How to convert apparent power in kilovolt-amps (kVA) to real power in watts (W).
kVA to the watt calculation formula
The real power P in watts (W) is equal to 1000 times the apparent power S in kilovolt-amps (kVA), times the power factor PF:
P(W) = 1000 × S(kVA) × PF
So watts are equal to 1000 times kilovolt-amps times the power factor.
watts = 1000 × kilovolt-amps × PF
W = 1000 × kVA × PF
What is the real power in watts when the apparent power is 3 kVA and the power factor is 0.8?
P = 1000 × 3kVA × 0.8 = 2400W
ince watts is volts times amps, what is VA? VA (or volt-amps) is also volts times amps, the concept however has been expanded and extended cover some of the subleties of AC power.
For DC current:
VA = Watts (DC current).
In AC if the volts and amps are in phase (for example a resistive load) then the equation is also
VA=Watts (resistive load)
where V is the RMS voltage and A the RMS amperage.

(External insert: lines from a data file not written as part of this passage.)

Calculated properties

## PdGeO3 [Pmma]
r2SCAN+rVV10 results
magnetization M: 0.00 μB/atom

## RuNp [Pm-3m]
GGA-PBE results
magnetization M: 1.56 μB/atom

## AuSr2Sb [Fm-3m]
r2SCAN+rVV10 results
magnetization M: 0.00 μB/atom

## SnHgSr [P3m1]
r2SCAN meta-GGA results
magnetization M: 0.00 μB/atom

## CoLi2O2 [I-4m2]
r2SCAN+rVV10 results
magnetization M: 0.30 μB/atom

## Cs2Se [I4/mmm]
rev-vdW-DF2 results
magnetization M: 0.00 μB/atom

## Hf2Al3C4 [P63/mmc]
r2SCAN meta-GGA results
magnetization M: 0.00 μB/atom

## CsZnAs [Cmcm]
r2SCAN+rVV10 results
magnetization M: 0.00 μB/atom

But here is the difference. In AC, the volts and amps are not always in phase (meaning that the peak of the voltage curve is does not happen at the peak of the current curve). Think of pushing a swing. The greatest force is applied when the swing stops at the peak, but the greatest velocity is at the bottom of the arc. When you have reactive circuit elements the current can’t keep up with the voltage, but lags behind. So in AC, if the volts and amps are not precisely in phase you have to calculate the watts by multiplying the volts times the amps at each moment in time and take the average over time, i.e. the integral of V*A dt over a full cycle. The ratio between the VA (i.e. rms volts time rms amps) and Watts is called the power factor PF.
VA·PF = Watts (for any load, including inductive loads)
In other words, volt-amps x power factor = watts. Similarly, KVA*PF = KW,
Or kilovolt-amps times power factor equals kilowatts.
When you want to know how much the electricity is costing you, you use watts. When you are specifying equipment loads, fuses, and wiring sizes you use the VA, or the rms voltage and rms amperage. This is because VA considers the peak of both current and voltage, without taking into account if they happen at the same time or not.